Why these actions only make headlines when North Korea decides to test a missile in mind-boggling.  

 

There is no way to stop Kim on his path towards becoming a full-blown, credible nuclear power other than through military action.  Our officials and commentators are deceiving us by indicating that tougher sanctions will lead to a meaningful resolution.  The Koreans won’t be coerced or scared into surrendering their program; Carrier strike groups in the pacific are only worth as much as our willingness to use them.  

Besides, if North Korea figured they would cave in the end due to economic isolation, they would cave now, instead of enduring hardship just to lose.  Instead, Kim has bet against our policy of economic sanctions by continually refining his nuclear arsenal, and therefore keeps winning the game.  

 

The United States has a decision to make: Accept North Korea as a nuclear power and turn a blind eye to their continued ballistic missile and nuclear tests, which will only become increasingly apocalyptic, or neutralize all of their offensive capabilities through an overwhelming military strike. 

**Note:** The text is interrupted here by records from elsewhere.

DFT results

Within DFT-r2SCAN, In2Ba7Se6F8 (C2/m) is found to have a calculated E_g of 1.7 eV.
Within DFT-r2SCAN, IrSc3O (Cmcm) is found to have an elongation of the equilibrium morphology of 1.12, a flatness of the equilibrium crystal shape of 1.058, a percentage of total facet area from the dominant form in the equilibrium morphology of 26 %, a mean surface energy of the equilibrium morphology of 1.40 J/m2, a formation energy of a 5 nm nanoparticle of -1.602 eV/atom and a sphericity of the Wulff shape of 0.95.
OsGdSr2O6 (C2/m) was studied in DFT-r2SCAN, where its shear modulus of elasticity equals 56 GPa and its Young modulus equals 149 GPa.
Within DFT-r2SCAN, Sn at infinite dilution in MoB3 (molybdenum triboride) (R-3m) is found to have a dissolution energy of tin of 4.59 eV, a solution energy of Sn at the solubility limit of 4.59 eV and a Sn impurity relaxation volume Ω_rel of 7.0 Å^3.
Within r2SCAN+U, a calcite-type vanadium(III) borate(10-14) slab is found to have an ionisation energy of 5.8 eV.
Within r2SCAN+rVV10, SnXe7I8F56 (C2/m) is found to have a ΔH_f of -1.5 eV/atom.
Within DFT-HSE06, Th2CeO6 (Immm) is found to have a calculated direct gap E_g^dir of 3.51 eV.
a Cu2DyGe2(104) slab (I4/mmm) was studied in DFT-PBEsol, where its surface energy per unit area equals 1.2 J/m2.
Interstitial N in LiIrGa2 (Fm-3m) was studied in DFT-r2SCAN (remark: sensitive to the k-mesh), where its binding energy of an extra nitrogen atom to the host lattice equals -1.13 eV.
a TaSn7Ag16Te8S16(100) slab (P1) was studied in r2SCAN+rVV10, where its surface energy per unit area equals 0.4 J/m2.
Within r2SCAN+rVV10, Ag2GeS3 (Cc) is found to have a magnetic moment per atom of 0.0 μB per atom.
IrBiO4 (P2_1/c) was studied in r2SCAN, harmonic, where its lowest zone-centre optical mode frequency calculated with r2SCAN (negative if imaginary) equals 58 cm-1, its frequency of the top phonon branch at Γ at the r2SCAN level, ignoring LO-TO splitting equals 674 cm-1, its lowest phonon frequency at cell-doubling wave vectors from r2SCAN (negative values denote imaginary modes) equals -8 cm-1 and its highest frequency in the r²SCAN phonon dispersion equals 676 cm-1.
ordered Hg0.8Cd0.2Se (I-4m2) was studied in r2SCAN+rVV10, where its average volume per atom equals 29 Å3/atom.
Within DFT-HSE06, CrInCaSe4 (Imma) is found to have a calculated direct gap E_g^dir of 1.79 eV and a calculated band gap in the presence of spin-orbit coupling of 1.78 eV.
MgTm2Se4 (Fd-3m) was studied in r2SCAN+rVV10 (remark: 4f moments left out), where its magnetic moment per atom equals 0.0 μB per atom.
RuTcHf2 (Fm-3m) (NM calculation) was studied in DFT-r2SCAN, where its ρ equals 13.62 g/cc, its cohesive energy E_c equals 7.02 eV/atom and its electronic DOS g(E_F) equals 0.537 per eV per atom.
a Ti3ScN4(01-18) slab (R-3m) was studied in RPBE (remark: on (01−18), next to N, Sc and Ti), where its dissociative adsorption barrier of gas-phase N2 (RPBE) equals 3.80 eV, its DFT-RPBE N2 dissociation barrier relative to the adsorbed molecule equals 3.88 eV, its RPBE transition-state energy for N2 dissociation equals 3.799 eV and its RPBE energy of N2 fragments coadsorbed on neighboring sites equals 2.85 eV.
HfIr2 (Cmmm) was studied in DFT-r2SCAN, where its K_0 equals 264 GPa.
Within RPBE, a Sn6Co4Gd(101) slab (I-42m) is found to have a RPBE molecular adsorption energy of H2O of -0.73 eV.
Within r2SCAN+rVV10, monoclinic ScOF (P21/c) is found to have an elongation of the equilibrium morphology of 1.001, a flatness of the equilibrium crystal shape of 1.27, a percentage of total facet area from the dominant form in the equilibrium morphology of 44 %, a mean surface energy of the equilibrium morphology of 1.10 J/m2, a formation energy of a 5 nm nanoparticle of -4.025 eV/atom and a sphericity of the Wulff shape of 0.89.
Within the study of doping limits (r2SCAN+rVV10, against HSE06's band edges), SnCdCu2Se3S (Cm) is found to have an E_C − E_F at the n-type doping limit of 0.13 eV and a p-type pinning energy relative to the VBM of 0.08 eV.
Within r2SCAN+rVV10, HgSr2Li (Amm2) is found to have a shear modulus of elasticity of 9 GPa and a Young modulus of 23 GPa.
The (110) surface of SrCa3O4 (Pm-3m) was studied in DFT-r2SCAN, where its surface energy per unit area equals 1.1 J/m2.
Sn3In4O12 (P-1) was studied in r2SCAN+rVV10, where its average volume per atom equals 12 Å3/atom.
Au2GeO3 (P2_12_12_1) was studied in DFT-r2SCAN, where its energy of the next band above the CBM at the same k-point, relative to the CBM equals 0.00 eV, its smallest energy separation to the next band among states near the valence band maximum equals 0.00 eV, its minimum eigenvalue of the hole effective-mass tensor equals 1.29 m_0, its largest principal effective mass of holes equals 4.49 m_0, its absolute VBM offset between spin channels equals 0.00 eV and its vertical energy spacing from the valence band edge to the next band below equals 0.10 eV.
Within DFT-HSE06, Ta2Zn4O9 (P-3c1) is found to have a magnetic moment per atom of 0.0 μB per atom.
Within r2SCAN, against HSE06's band edges, hydrogen at an interstitial site in Ga2Ag2Se3S (C2) is found to have a donor transition level below the conduction band minimum of 0.21 eV, a depth of the defect's deepest level from the nearer band edge of 0.21 eV, an acceptor energy level E_A measured from the top of the valence band of 1.44 eV and a defect formation energy of interstitial hydrogen in the +1 charge state for E_F at the top of the valence band of 0.53 eV.
ordered InSe0.5S0.5 (Pmn2_1) was studied in DFT-HSE06, where its calculated E_g equals 1.6 eV.
AgCu (P4/nmm) was studied in DFT-r2SCAN, where its shear modulus of elasticity equals 30 GPa and its Young modulus equals 84 GPa.
Within DFT-r2SCAN, C15 Pd2Ca is found to have a shear modulus of elasticity of 40 GPa and a Young modulus of 105 GPa.
HgIn4As4Se (R3m) was studied in r2SCANh, where its calculated E_g equals 0.4 eV.
B19 IrW was studied in r2SCAN, Reuss's bound at 300 K, where its bulk modulus (Reuss bound) at room temperature calculated with r²SCAN equals 349.1 GPa.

We haven’t any other options.  

 

If it follows that we can’t accept North Korea’s continual nuclear improvement and provocative acts, than we’d best take military action tonight as opposed to five years from now.   

 

The other option, appeasement, is very much so on the table.   However it’s important that every official, including Trump, and commentator, including Ian Bremmer, Susan Rice, Chris Hill, among others, both recognizes and openly admits what this entails, namely a North Korea that can launch multiple nuclear paired ICBM’s from submarines, mobile transports, and stable sites to any address in the world, from Seoul to Washington, while tensions between our nations gradually increase, and North Korea, presumably, continues to be destabilized by international sanctions.  

 

The point is that if you’re not for taking military action today, you definitely shouldn’t be for taking it tomorrow, and therefore must be for appeasement and accept and openly profess the above points as the inevitable outcome of any policy other than immediate military action.  There's no two ways about it.  

 

However, most officials and commentators, Trump included, will continue to talk tough about sanctions, while ignoring the full implications of their claim.  Again, either you accept the points above and include them in your op ed piece or speech, or are for military action tonight.  

 

I hope this piece is read widely, and that we don’t have to hear one more speech or read one more column on the New York Times op ed page that alludes to sanctions, or criticizes Trump as if his tweets created the mess, that completely and wholly miss the point.

 

We Fight Tonight or do nothing.  

 

In history, there’s never a perfect analogy. However, I find the cases of Operation Babylon, whereby the Israelis eliminated Saddam Hussein's nuclear weapons capabilities in 1981, the over throw of Saddam Hussein, Operation Orchard, whereby the Israelis eliminated a Syrian nuclear lab in 2007, Ernest Bevin’s infamous appeasement and the Rise of Nazi Germany, among many other imperfect analogies, to be convincing cases for immediate action against North Korea.   Like Hitler and Hussein and unlike Mussolini, Kim appears to be willing to go all the way, i.e. he would rather die than relinquish his nuclear deterrent.      

 

Of course none of these nations possessed nuclear weapons in the cases when preemptive action occurred, as Jim Dao pointed out to me.  However that makes it ever more imperative that we act immediately, for tomorrow we may be incapable of isolating the threat.   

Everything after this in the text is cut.